Small step for methane hydrate production

May 15, 2017

Worldwide distribution of confirmed or inferred offshore gas-hydrate-bearing sediments, 1996. Red = Gas hydrate sample site. Green = Other likely hydrate offshore occurrences

On 8 May Japan’s trade ministry (METI) reported “success in producing gas by extracting methane from deposits offshore Japan’s central coast”, Reuters news agency reports.

According to Reuters, “The tests being run at two different wells are the first since 2013, when Japan achieved the world’s first-ever extraction of gas from offshore deposits of methane hydrate, a frozen gas known as flammable ice.”

For many years Japan’s magical and mysterious methane hydrates have been the subject of much speculation. Japan’s offshore waters contain huge resources of methane hydrates. For Japan, if it could produce them, it would enable the country to become self-reliant in gas (and possibly energy) consumption for the first time in modern history. It could also be the start of the worldwide development of methane hydrates, which would lead to a great shake-up of global gas markets.

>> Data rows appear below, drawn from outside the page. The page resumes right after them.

DFT results

CoSi2, densely packed step exposing a triangular microfacet (step B) on the (111) facet, fluorite structure, unreconstructed, terraces terminated by a complete Si-Co-Si trilayer, single-layer step, from vicinal (331) with terrace width 7.6 Å, third most stable edge termination in PBEsol at mid-range chemical potentials, lowest-coordinated atom 4-fold Co, Si deficit of 1 per period relative to bulk plus terraces by LDA on rescaled PBEsol geometries (remark: such dipoles came out smaller than the few measured ones) → step dipole moment per repeat unit (positive when it reduces the work function) 0.331 D
W (No. 229), step edge parallel to [1-11] between (110) terraces, obtained from the unreconstructed stepped (6 5 -1) surface with single-layer steps and 14.2 Å terraces by RPBE on rescaled PBEsol geometries (remark: such dipoles came out smaller than the few measured ones) → step dipole moment per repeat unit (positive when it reduces the work function) 0.152 D
TiN (No. 225), close-packed B-type step (triangular microfacet) on the N-terminated (111) surface, stepped (221) surface, 8.6 Å terraces separated by unreconstructed monolayer-high steps, edge termination favored by PBEsol at the middle of the chemical potential range, least coordinated site N with 3 neighbors, 0.67 N atoms per period short of the bulk-plus-terrace count by DFT-PBEsol (remark: such dipoles came out smaller than the few measured ones) → step dipole moment per repeat unit (positive when it reduces the work function) 1.524 D
Rh (No. 225), loosely packed step along the [11-2] direction on the (111) facet, obtained from the unreconstructed stepped (132) surface with single-layer steps and 5.3 Å terraces by DFT-PBEsol (remark: such dipoles came out smaller than the few measured ones) → step dipole moment per repeat unit (positive when it reduces the work function) 0.339 D
NiAl (No. 221), step running parallel to [011] on Al-terminated (100) terraces, unreconstructed, one layer high, from the vicinal (5 -1 1) surface with terraces 10.1 Å wide, third lowest-energy edge termination in PBEsol at midway chemical potentials, whose least coordinated atom is Al with 4 neighbours, with 1 more Al atom per period than the crystal and its terraces would have by r²SCAN+rVV10 on rescaled PBEsol geometries (remark: run without spin, though a magnetic state lies lower; such dipoles came out smaller than the few measured ones) → step dipole moment per repeat unit (positive when it reduces the work function) -0.224 D
RuAl (No. 221), step edge parallel to [1-10] between (110) terraces, single-height unreconstructed steps separated by 8.9 Å terraces on (3 3 -1), edge termination ranked second in stability by PBEsol at the centre of the chemical potential window, lowest coordination number 7 on Ru, 0.5 Al atoms missing per period with respect to bulk and terraces by LDA on rescaled PBEsol geometries (remark: such dipoles came out smaller than the few measured ones) → step dipole moment per repeat unit (positive when it reduces the work function) -0.012 D
MoSi2, step edge parallel to [1-11] between (110) terraces, C11b structure, unreconstructed, one layer high, from the vicinal (2 1 -1) surface with terraces 5.9 Å wide, second lowest-energy edge termination in PBEsol at midway chemical potentials, whose least coordinated atom is Si with 5 neighbours, with 1 more Si atom per period than the crystal and its terraces would have by LDA on rescaled PBEsol geometries (remark: such dipoles came out smaller than the few measured ones) → step dipole moment per repeat unit (positive when it reduces the work function) -0.565 D
Cu (Fm-3m), B step (close-packed, with a triangular microfacet) on the (111) surface, unreconstructed, one layer high, from the vicinal (775) surface with terraces 13.8 Å wide by LDA on rescaled PBEsol geometries (remark: such dipoles came out smaller than the few measured ones) → step dipole moment per repeat unit (positive when it reduces the work function) 0.131 D
Ag (No. 225), densely packed step exposing a triangular microfacet (step B) on the (111) facet, obtained from the unreconstructed stepped (775) surface with single-layer steps and 15.7 Å terraces by DFT-PBEsol (remark: such dipoles came out smaller than the few measured ones) → step dipole moment per repeat unit (positive when it reduces the work function) 0.118 D
Ru (P63/mmc), step along [0001] on the (10-10) surface, unreconstructed, terrace ending in a close pair of planes, one layer high, from the vicinal (4-1-30) surface with terraces 9.4 Å wide, lowest-energy edge termination in PBEsol, whose least coordinated atom is Ru with 7 neighbours by DFT-PBEsol (remark: such dipoles came out smaller than the few measured ones) → step dipole moment per repeat unit (positive when it reduces the work function) 0.227 D
Mo (No. 229), step edge parallel to [-111] between (211) terraces, obtained from the unreconstructed stepped (734) surface with single-layer steps and 15.5 Å terraces by LDA on rescaled PBEsol geometries (remark: such dipoles came out smaller than the few measured ones) → step dipole moment per repeat unit (positive when it reduces the work function) -0.045 D
Co (No. 194), alternating A- and B-type close-packed steps on the (0001) surface, stepped (01-14) face without reconstruction, monolayer steps, 4.2 Å terrace width, two alternating step edges averaged by RPBE on rescaled PBEsol geometries (remark: such dipoles came out smaller than the few measured ones) → step dipole moment per repeat unit (positive when it reduces the work function) 0.152 D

Yet there is a long way to go. The Japanese government has set a target for commercial production between 2023 and 2027, but “METI officials have said the goal will still be a challenge as many obstacles remain to be solved”.

METI said the production tests will be carried out by two wells and will continue for a combined four to five weeks. The first production well in 2013 ended abruptly in less than a week due to problems with sand flowing into the well.

Methane hydrate is formed from a mixture of methane and water under certain pressures and conditions. India, Canada, the United States and China are among the countries also looking at exploiting hydrate deposits as an alternative source of energy.

If you are interested in the R&D behind methane hydrates, see here for more information on the Gas Hydrates Project of the U.S. Geological Survey (USGS).

Incidentally, alarm has been raised in the past over the potential release of huge amounts of methane from the seabed as a result of global warming, but those fears appear to have been unfounded, according to this article in Nature.